Security Chief Says Cybersecurity Ranks as Top Long-Term Threat to Statoil
While terrorist attacks grab headlines, cybersecurity poses the greatest long-term threat to Statoil ASA’s global oil and gas operations.
The 2013 terrorist attack on Statoil, BP, and Sonatrach’s jointly held facility in El Amenas, Libya, prompted Statoil to set up an independent investigation to assess the risk of a similar attack occurring in the future. The company’s report on the incident, published in September 2013, concluded that the company lacked a security culture and the security it had in place was not fit-for-purpose for a company with international aspirations.
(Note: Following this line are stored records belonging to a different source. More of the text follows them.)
Calculated properties

| crystal | space group | case | functional | remark | result |
|---|---|---|---|---|---|
| NH3* → NH2* + H* on Cp-precovered Rh(111) (1.9 Cp/nm²) | - | 1.57 nm² cell | harmonic transition-state theory on optB88-vdW//rev-vdW-DF2 | the same calculation in rev-vdW-DF2 missed its lab check on clean surfaces' barriers | 200 °C forward rate constant, log10(k/s⁻¹) 1.4; 300 °C forward rate constant, log10(k/s⁻¹) 3.4; 400 °C forward rate constant, log10(k/s⁻¹) 4.8; log10 of the site-normalized backward rate constant in s⁻¹ at unit coverages, 300 °C 4.4; log10(reaction probability per collision from the gas) at 300 °C, site blocking by the layer ignored -4.8 |
| LaSi2 | I41/amd | 0.2 at.% excess La | PBEsol + dilute-defect thermodynamics | the same calculation in r2SCAN missed its lab check on diffusion in compounds | effective activation energy for Si-vacancy-mediated diffusion in the basal plane at 300 °C (formation + migration) 0.31 eV; Q_eff ⊥ c (300 °C, La antisite-vacancy pair, formation + migration) 3.12 eV |
| free-standing (100) slab of monoclinic (P21/c) HfO2 with 3 cation layers | - | bare | r2SCAN+rVV10 | not checked against measurements; it may have no barrier to the lower form; only metastable | magnitude of the lateral cation–anion polar displacement at the film's mid-thickness 0.020 Å; out-of-plane polar displacement of cations relative to anions at the film centre (magnitude) 0.006 Å |
| W (110), bare | - | reaction BuSH → SBu* + H* (by S-H scission; BuSH = butanethiol), 1.13 nm² cell, gas at 10 Pa | transition-state theory on r2SCAN+rVV10 | this method missed its lab check on sticking probabilities; an upper limit; no saddle was found | log₁₀ of the net reaction rate per surface site (s⁻¹) at 150 °C, side reactions ignored 4.4; log₁₀ of the net reaction rate per surface site (s⁻¹) at 250 °C, side reactions ignored 4.4; log₁₀ of the net reaction rate per surface site (s⁻¹) at 350 °C, side reactions ignored 4.3; log₁₀ of the net reaction rate per surface site (s⁻¹) at 450 °C, side reactions ignored 4.3 |
| reaction CH2=CF(g) → C2HF(g) + H(g) | - | parent molecule: 1-fluorovinyl radical | PBE0-D3(BJ)//ωB97X-D3(BJ) | not checked against measurements | D_0 2.32 eV |
| the reaction CHNH* → HCN* + H* on Si-terminated Mo3Si(110) | - | - | harmonic transition-state theory on optB88-vdW//rev-vdW-DF2 | the same calculation in rev-vdW-DF2 missed its lab check on barriers | 200 °C forward rate constant, log10(k/s⁻¹) 0.3; 300 °C forward rate constant, log10(k/s⁻¹) 2.6; 400 °C forward rate constant, log10(k/s⁻¹) 4.3; log10 of the site-normalized backward rate constant in s⁻¹ at unit coverages, 300 °C 5.2 |
| a shorted capacitor of wurtzite Al0.67Sc0.33N (0001) between Pt(111) electrodes | - | 8 cation planes thick, ordered alloy with zigzag chains of the rarer cation, fcc Pt strained to fit the film, abrupt single-domain model, with 1/3 N removed and 1/3 O added for each outermost cation at its top interface, polarized toward the top interface | LDA on r2SCAN+rVV10 geometries | not checked against measurements | n-type Schottky barrier shift at the top interface with respect to the stoichiometric case -0.69 eV |
| C2/m β-Ga2O3 as a free-standing (001) film of 6 cation layers | - | indexed on a 12.2 × 3.0 × 5.8 Å cell, 2×1 cell, with 2 H2O taken up on each face per 37 Å² cell | r2SCAN on r2SCAN+rVV10 geometries | the same calculation in r2SCAN+rVV10 missed its lab check | γ_surf (mean of both faces, relative to the crystal and free H2O at 0 K) -0.20 J/m²; binding energy per adsorbed H2O relative to the pristine film (negative for favorable binding) -2.106 eV |
| free pair of neutral oxygen and iron atoms | - | lowest electronic state found, relative to the separate atoms | scalar-relativistic Hartree-Fock | not checked against measurements | interatomic potential energy U(r) at r = 0.4 Å 851.5 eV; interatomic potential energy U(r) at r = 0.45 Å 603.1 eV; interatomic potential energy U(r) at r = 0.5 Å 423.7 eV; interatomic potential energy U(r) at r = 0.6 Å 215.8 eV; interatomic potential energy U(r) at r = 0.7 Å 116.8 eV; interatomic potential energy U(r) at r = 0.8 Å 67.45 eV |
| cubic Rh2Y | Fd-3m, no. 227 | r2SCAN structure | PBEsol + Boltzmann transport with a constant relaxation time | the same calculation in r2SCAN missed its lab check on Hall coefficients for a constant mean free path | ordinary Hall coefficient for ωcτ ≪ 1 at 295 K (RH < 0 for electrons) 1.44 ×10⁻¹⁰ m³/C |
| RuAl | Pm-3m | Pd migration by the vacancy mechanism, on Ru's site, paired with a vacancy of Ru | RPBE on r2SCAN geometries | not checked against measurements; activation energies built on it missed their lab check | 3D migration barrier 2.19 eV; energy of the highest solute–vacancy exchange transition state above the lowest-energy solute–vacancy pair 1.79 eV |
| Ru (0001), bare | - | reaction [C4H7O2]* + HfCp(NMe2)3 → NMe2* + [C4H7O2]Hf(C5H5)(NMe2)2* (HfCp(NMe2)3 = (cyclopentadienyl)tris(dimethylamido)hafnium) at a full inhibitor layer of butanoic acid (bound by nPrCOOH → C4H7O2* + ½ H2; 6.3 per nm²), less one molecule per cell,, 1.57 nm² cell | rev-vdW-DF2//r2SCAN+rVV10 | not checked against measurements; a structure isn't fully relaxed; a surface atom is drawn up, over an unknown barrier; from a constrained structure, not a true saddle; its electronic state is in doubt | energy of the transition state with respect to the separated reactants 6.48 eV; energy barrier with respect to the adsorbed state 6.99 eV |
| sinoite (disilicon dinitride oxide) | - | Zn replacing Si, in its lowest form at each charge | DD-r2SCAN | the supercell may bias an open shell's anisotropy; not checked against measurements | strain derivative of the defect formation energy, dE_f/dε, for biaxial tension in the (001) plane, q = -1, EF at the VBM -181 meV/%; slope of defect formation energy vs. tensile strain, uniaxial stress along [100], charge -1, Fermi level at the valence band edge -109 meV/% |
| net ALD reaction TiI4(g) + 4 SiH2I2(g) → TiSi2(s) + 8 HI(g) + 2 SiI2(g) | - | - | RPBE//rev-vdW-DF2 | this method missed its lab check, putting depositions too far uphill | reaction energy without zero-point or thermal corrections 7.65 eV; reaction free energy at 200 °C with each gas at 1 bar 4.17 eV; reaction free energy at 300 °C with each gas at 1 bar 3.54 eV; reaction free energy at 400 °C with each gas at 1 bar 2.90 eV |
| hydroxylated α-Al2O3(0001), with 15.3 bridging OH per nm² | - | band of the O-H stretch of hydrogen-bonded OH bonded to two Al (mixed with the O-H stretch of weakly hydrogen-bonded OH bonded to two Al; the highest in wavenumber of 3 such; one mode per cell) at the reacting site after the step O-H* + SiMe3Cl → O-SiMe3* + HCl, 1.4 nm² cell | rev-vdW-DF2 | the product may have lower forms | average length of the stretching bonds 0.968 Å |
| homogeneous gas reaction MoOCl3 + H2O → Mo(OH)2Cl3 (addition route) | - | - | r2SCAN-D4//ωB97X-D3(BJ) | not checked against measurements | molar reaction enthalpy ΔrH at T = 298 K -11.7 kJ/mol |
| Br-substituted β-Ga2O3 (C2/m, Br on O sites, Br/(Br+O) = 5.56 at.%, 3.2×10²¹ cm⁻³) | - | periodic array of neutral dopants, site beside 3 Ga (1 of them tetrahedral), at the undoped r2SCAN lattice, no spin-orbit coupling | HSE06 on r2SCAN geometries | not checked against measurements; forms that distort the whole host were lower | ratio of free-electron concentration to dopant concentration 1 |
| (01-12) surface of InF3 | - | reaction InH3* → In vacancy + InH3(g) at a top In atom (originally bonded to 6 F), 1.17 nm² cell | ωB97M-V//r2SCAN+rVV10 | not checked against measurements; a state may be metastable | energy to desorb the etch product 2.67 eV |
| ligand redistribution Al(CH3)2Cl(g) + BH3(g) → AlH(CH3)2(g) + BH2Cl(g) | - | - | collision-limit rate theory on PW6B95-D3(BJ)//ωB97X-D3(BJ) | not checked against measurements; no saddle was found, and the real rate may be far lower | log10 k∞ at 100 °C (upper limit, k∞ in cm³ molecule⁻¹ s⁻¹) -18.5; log10 k∞ at 200 °C (upper limit, k∞ in cm³ molecule⁻¹ s⁻¹) -16.4; log10 k∞ at 300 °C (upper limit, k∞ in cm³ molecule⁻¹ s⁻¹) -15.0; log10 k∞ at 400 °C (upper limit, k∞ in cm³ molecule⁻¹ s⁻¹) -14.0 |
| Langmuir–Hinshelwood reaction between Mo(NH)Cl4* and H* giving Mo(NH)Cl3* and HCl* on Mo/N-terminated beta-Mo2N(001) | - | - | harmonic transition-state theory on r2SCAN+rVV10//rev-vdW-DF2 | the same calculation in rev-vdW-DF2 missed its lab check on barriers; close to its periodic image, so may depend on the cell's size; only an estimate, as no saddle converged | log10 of the forward rate constant in s⁻¹ at 200 °C, per site at unit coverages -19.4; log10 of the forward rate constant in s⁻¹ at 300 °C, per site at unit coverages -13.3; log10 of the forward rate constant in s⁻¹ at 400 °C, per site at unit coverages -9.0 |
| subsurface interstitial O under the Al-terminated γ-TiAl(110) surface | - | indices of the four-atom cell, the most weakly bound atom of an adsorbed layer of 4.4 O atoms/nm² (3 per cell), with the others left on the surface, most stable site up to 2.15 Å deep | rev-vdW-DF2 | - | Δz of O from the topmost clean-surface atoms (positive outward) -2.68 Å; O–Al nearest-neighbour distance 1.83 Å; O–Ti nearest-neighbour distance 2.03 Å; d(O–O) to the nearest other atom of the adlayer 4.03 Å; QTAIM charge of O -1.57 e |
| aqueous conversion of [Cu(C6H4O2)(H2O)2] (distorted tetrahedral, doublet, ligand bound by 2 phenolic O) to [Cu(C6H4O2)(H2O)] (T-shaped, doublet, ligand bound by 2 phenolic O) | - | balanced by liquid water; ligand, in any protonation state: catecholate | ωB97M-V/SMD//B3LYP-D4 with no outer waters | not checked against measurements; a ligand is largely a radical, so the oxidation state is only formal | change in standard Gibbs free energy at 25 °C -10.7 kJ/mol |
| isolated Mo adatom on Cu(100) whose top layer contains Pd at a fraction of 1/4 | - | - | r2SCAN+rVV10 | the added element's arrangement is assumed | closest Cu separation at the energetically most favourable adsorption site 2.59 Å; Δz from the clean surface's topmost atom, at the most stable binding site 1.81 Å; QTAIM (Bader) charge at the minimum-energy site 0.45 e; magnitude of the adatom's Hirshfeld magnetic moment (spin only) at the lowest-energy site 3.97 μB |
| gold interstitial in amorphous Ti37Al27C36 | - | relaxed from the largest voids, mean over sites | DFT (r2SCAN) | not checked against measurements; a learned potential made the glass | insertion energy relative to bulk Au -0.42 eV |
| pristine (100) surface of TiN | - | reaction BuNH2 → C4H10N* + H* (by C-H scission, with the H going to the surface's N; BuNH2 = butylamine), 1.16 nm² cell, gas at 10 Pa | transition-state theory on optB88-vdW//r2SCAN+rVV10 | r2SCAN+rVV10 missed its lab check on sticking probabilities; the product can fall back, so it assumes a further step that takes 1 s; with estimated vibrations | log₁₀ of the net reaction rate per surface site (s⁻¹) at 150 °C, side reactions ignored -15.0; log₁₀ of the net reaction rate per surface site (s⁻¹) at 250 °C, side reactions ignored -13.8; log₁₀ of the net reaction rate per surface site (s⁻¹) at 350 °C, side reactions ignored -13.8; log₁₀ of the net reaction rate per surface site (s⁻¹) at 450 °C, side reactions ignored -13.8 |
| amorphous InGaZnO4 | - | O atom (bonded to 1 Ga and 2 Zn at 1.83 to 1.93 Å), defect-free, quenched sample 6 | r2SCAN with semicore states | such values missed their lab check; a learned potential made the glass | ¹⁷O QCC (C_Q) 2.75 MHz |
| gas-phase reaction Ru(iPrCp)2 → Ru(iPrCp) + iPrCp | - | - | a collision-limit estimate on ωB97M-V//PBE0-D3(BJ) | not checked against measurements; unsure, as CCSD(T) disagrees | common logarithm of an upper bound on the high-pressure-limit rate constant in s⁻¹ at 200 °C -41.4; common logarithm of an upper bound on the high-pressure-limit rate constant in s⁻¹ at 300 °C -30.2; common logarithm of an upper bound on the high-pressure-limit rate constant in s⁻¹ at 400 °C -22.3 |
| the reaction SiH4* + Cl* → SiH3* + HCl* on Si-terminated MnP-type RhSi(011) (axes b < a < c) | - | - | RPBE//rev-vdW-DF2 | - | transition-state energy relative to the separately adsorbed reactants 1.44 eV |
| 2H-tungsten disulfide | P6_3/mmc, no. 194 | C–vacancy defect pair (C_{S}–Vac_{W}), 2H polytype, at the measured lattice, charge 0, atom: S with 1 C at 1.80 Å and 2 W at 2.44 to 2.49 Å, 1.6 Å from the defect | DFT (r2SCAN) | - | ground-state partial charge on sulfur from Bader analysis -0.19 e; change in S Bader charge relative to the perfect crystal 0.50 e |
| aqueous cleavage of the Si-O bond of Si(OH)2-O in the ring Si(OH)2O(Si(OH)2O)2 (a cluster model of strained SiO2) by acid hydrolysis with H3O⁺ | - | 3 further explicit waters, etchant at 1 mol/L, an alternative to the lowest path found, associative path | r2SCAN-D4/SMD//B3LYP-D4 | this method missed its lab check; probably too high, as the hydronium must stay beside the bond | ΔG‡ at 25 °C (maximum rise in G from the reactants or any prior minimum) 85.2 kJ/mol |
| reaction CoCl2(NH3)⁺(g) → CoCl2(g) + NH3⁺(g) | - | - | ωB97M-V//ωB97X-D3(BJ) | not checked against measurements | dissociation energy (T = 0 K) 1.83 eV |
| P-doped silica glass (PSG, atomic P/Si = 1/8, Si32P4O74 supercell) | - | one H2O molecule, at one cell's bottleneck, in a ring of 8 Si, 1 P and 9 O atoms, centred 2.15 Å from the nearest atom of the undisturbed glass, closest contact H to O 1.78 Å | r2SCAN+rVV10 | the glass is a bond-switching model | site-to-site jump distance across the barrier 5.2 Å; largest net atomic displacement in the glass network on barrier crossing 0.2 Å; energy barrier for that single jump from its higher-energy side at coarser settings 0.52 eV; ΔE‡ for that one hop from the deeper to the shallower site (coarser settings) 0.69 eV |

After completing its assessment, Statoil determined that the great long-term threat to its operations came not from physical attacks but from cybersecurity attacks, Adrian Fulcher, head of security threat assessment at Statoil, told attendees at the API Cybersecurity Conference in Houston.
While the company operates in a number of challenging environments worldwide, most of Statoil’s assets are on the Norwegian continental shelf, Fulcher said. As a possible consequence, the company has had a fairly easygoing security culture, which also extended to Statoil’s cybersecurity culture.
“If we were to suffer a major large-scale accident as a result of an attack on our industrial control systems, it is something that would shape and change the future course of the company in a big way,” Fulcher said.